Ministers Urge G20 to Work for Inclusive Growth

WEF leaders say globalization is good.WEF leaders say globalization is good.

At the World Economic Forum Annual Meeting 2017, ministers of G20 countries called on members to continue on the path of inclusive growth, warning against protectionism. 

“If you want to get more inclusive growth, you need more free trade,” said Wolfgang Schauble, federal minister of finance of Germany, which holds the G20 presidency. Schauble added that the G20 should be redoubling efforts to promote inclusive growth as part of free trade, CNBC reported.

Nicolas Dujovne, minister of treasury of Argentina, said that, after being closed to international trade, his country will embrace globalization. “The new administration is opening the economy and wants to open up and receive the benefits of globalization to generate more inclusive growth,” he said, acknowledging that trying to avoid competition and openness is not good for Argentina. Argentina will take over the G20 presidency after Germany. 

Mehmet Simsek, deputy prime minister of Turkey, said that protectionism is bad for global growth. He added that inclusive growth–a key focus of the 2015 Turkish G20 presidency–is important for creating jobs and reducing income inequality. “Evidence shows that inequalities constrain global growth,” he said. 

While too early to comment on the incoming US administration’s policies, Pravin Gordhan, minister of finance of South Africa, said that, he expects the US to continue to play a key role in enabling global growth and creating the right framework for inclusivity. “Collective determination can lift global growth and ensure all economies benefit at the right time,” he said.

 Responding to a warning from Theresa May, the UK prime minister, to not threaten Britain for leaving the European Union, Schauble countered, “We don’t’ want to punish the UK [for Brexit].” He explained: “We’re not happy with the decision and I don’t think it’s good for the UK or Europe … We need to minimize the damage to the EU and UK.” Schauble added: “If you want to make our economies stable, we all agree the direction is for more growth inclusiveness and sustainability.”


Globalization is good. That’s the message leaders of developing countries want to send from the Davos forum to US president-elect Donald Trump, who takes office on Friday.

Any return to protectionism, they fear, could bring the sky down on decades of trade-based economic growth that has lifted countless millions out of poverty. And for all the problems of blue-collar workers, globalization has helped to achieve low inflation and low unemployment for Americans too, they argue.

Elected on an anti-immigration, protectionist platform, Trump has already caused ructions on the financial markets of many developing countries with threats to scrap trade agreements and impose “a very big border tax” on some imports.

That message has resonated especially in Mexico due to fears that US companies producing goods there for export will face pressure to withdraw, potentially costing hundreds of thousands of jobs and billions of dollars in export revenue.

“My greatest fear is that the policies the US may put in place will push emerging markets into recession,” Kenyan central bank Governor Patrick Njoroge said. “That would be like the sky falling on our heads.”

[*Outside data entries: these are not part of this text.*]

crystal; symmetry; method; remark; result
film of GaP(111)B (F-43m) on RaF2(111) (Fm-3m); -; r2SCAN+rVV10; -; "work of interfacial separation 0.359 J/m2; shortest film–substrate distance 1.93 angstrom; interfacial dipole -0.424 eV"
ordered AgIn0.5Ga0.5Se2; I-4, no. 82; DD-r2SCANH with spin-orbit coupling; -; excess of the smallest direct bandgap over the fundamental bandgap at the DD-r2SCANH level 0.00 eV
CaMnO3(100) (Pnma) covered by Ag(110) (Fm-3m); -; r2SCAN+rVV10 with HSE06 band edges; this method failed a lab check: a barrier's change between two metals on one substrate; "φ_Bn 0.173 eV; φ_Bp 1.74 eV"
Y5Si3 on Si(001); -; DFT (r2SCAN); -; interface energy 0.468 J/m2
film of Bi(0001) on Ta2C(0001); -; r2SCAN+rVV10; -; "work of separation (WoS) 2.58 J/m2; Young–Dupré contact angle 0 degrees; interfacial separation 2.36 angstrom"
β-Al0.25In0.25Ga1.5O3/β-Ga2O3 interface, pseudomorphic on β-In0.25Ga1.75O3(010); -; a dielectric-dependent hybrid+SOC; this method failed a lab check: barrier for holes; VBO (β-Al0.25In0.25Ga1.5O3 − β-Ga2O3) -0.0134 eV
film of TiN(100) (Fm-3m) on Rh2S3(100) (Pbcn); -; r2SCAN+rVV10; this method failed a lab check: work of separation; work of interfacial separation 1.42 J/m2
film of Al(111) (Fm-3m) on Ta2AlC(0001) (P63/mmc); -; r2SCAN+rVV10; -; "work of interfacial separation 4.00 J/m2; shortest film–substrate distance 2.63 angstrom; ΔΦ (Al relative to Ta2AlC) -1.03 eV"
Computed values

r²SCAN run on Ag₆Au₈Pt in R-3 finished: cell volume per atom = 18 Å^3/atom
HSEsol+SOC run on (110)-oriented GaIrMgTi surface in F-43m, 6.6 Å film finished: calculated E_gap = 0.0 eV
Computed values

compound & symmetry & expt. & functional & volume [Å³ per atom] \\
\hline
Au1 N4 Pd1 Re2 & Pmma & - & r²SCAN & 11.4 \\
lanthanum borate & R-3c & LaBO3 (Pnma): volume 12.39 Å³/atom (296 K, diffraction) & r²SCAN & 14.0 \\
TaBC & Cmcm & - & r²SCAN & 9.3 \\
B1 Co7 Cs16 Li16 O32 & P1 & - & r2SCAN+U & 16.5 \\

The fact is that when the global economy is facing downward pressure, it is hard to make the cake of the global economy bigger.

The most vigorous defense of globalization and trade came from Chinese President Xi Jinping. He likened protectionism to “locking oneself in a dark room” and warned governments not to prioritize their own development at others’ expense.

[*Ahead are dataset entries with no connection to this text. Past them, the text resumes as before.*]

Simulation summary

Calculations on trigonal InN3ScY in P3m1, no. 156 with PET-OMat-S (machine-learned potential) yield an average volume per atom of 13.1 Å³ per atom.

With DFT-r2SCAN, we obtain for hcp Re an average volume per atom of 14.7 Å³ per atom. In experiments on Re (P63/mmc), the volume is 14.71 Å³/atom (diffraction).

With DFT-PBEsol, we obtain for beta-AlGaO3 an average volume per atom of 10.1 Å³ per atom.

With SevenNet-0 (machine-learned potential), we obtain for rhombohedral B2MgO6Ti in R-3, no. 148 (-0.8% (11-20) biaxial strain) an average volume per atom of 9.3 Å³ per atom.

With DFT-r2SCAN, we obtain for Pd in Fm-3m an average volume per atom of 15.1 Å³ per atom. In the lab, Pd (Fm-3m) shows a volume of 14.71 Å³/atom (diffraction).

With PET-OMat-S (machine-learned potential), we obtain for orthorhombic Ge2HfO8Zr in C222, no. 21 an average volume per atom of 12.7 Å³ per atom.

Calculations on L1₀-ordered AgAu (uniaxially strained by +1.5% along [100]) with MACE-MPA-0 (machine-learned potential) yield an average volume per atom of 18.0 Å³ per atom.

Calculations on hcp Co in P63/mmc with MACE-MPA-0 (machine-learned potential) yield an average volume per atom of 10.9 Å³ per atom. Measurements on it find a volume of 11.08 Å³/atom (diffraction).

With DFT-PBE, we obtain for rhombohedral MoNa2O6Si in R-3, no. 148 an average volume per atom of 10.2 Å³ per atom.

Calculations on HfReSi in P-62m with PET-OMat-S (machine-learned potential) yield an average volume per atom of 15.9 Å³ per atom.

With PET-OMat-S (machine-learned potential), we obtain for In2GaAs3 in I-4m2 an average volume per atom of 27.7 Å³ per atom.

Calculations on rhombohedral HgPbTe2 in R-3m, no. 166 (2 GPa) with optB88-vdW yield an average volume per atom of 31.7 Å³ per atom.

Analyzing the root causes of the sluggish global economy and the problems for which globalization has been made the scapegoat, Xi pointed to a lack of robust driving forces for global growth, inadequate global economic governance, and uneven global development.

Meanwhile, anti-globalization and populism in the West are related to politics that are wrapped up in economic problems and resulting in growing social fragmentation.

As Xi put it, "Whether you like it or not, the global economy is the big ocean from which you cannot escape. Any attempt to cut off the flow of capital, technology, products, industries and people between economies, and channel the waters in the ocean back into isolated lakes and creeks, is simply not possible."

 The 47th World Economic Forum Annual Meeting ended on Friday in Davos-Klosters, Switzerland, under the theme Responsive and Responsible Leadership. More than 3,000 participants from nearly 100 countries attended.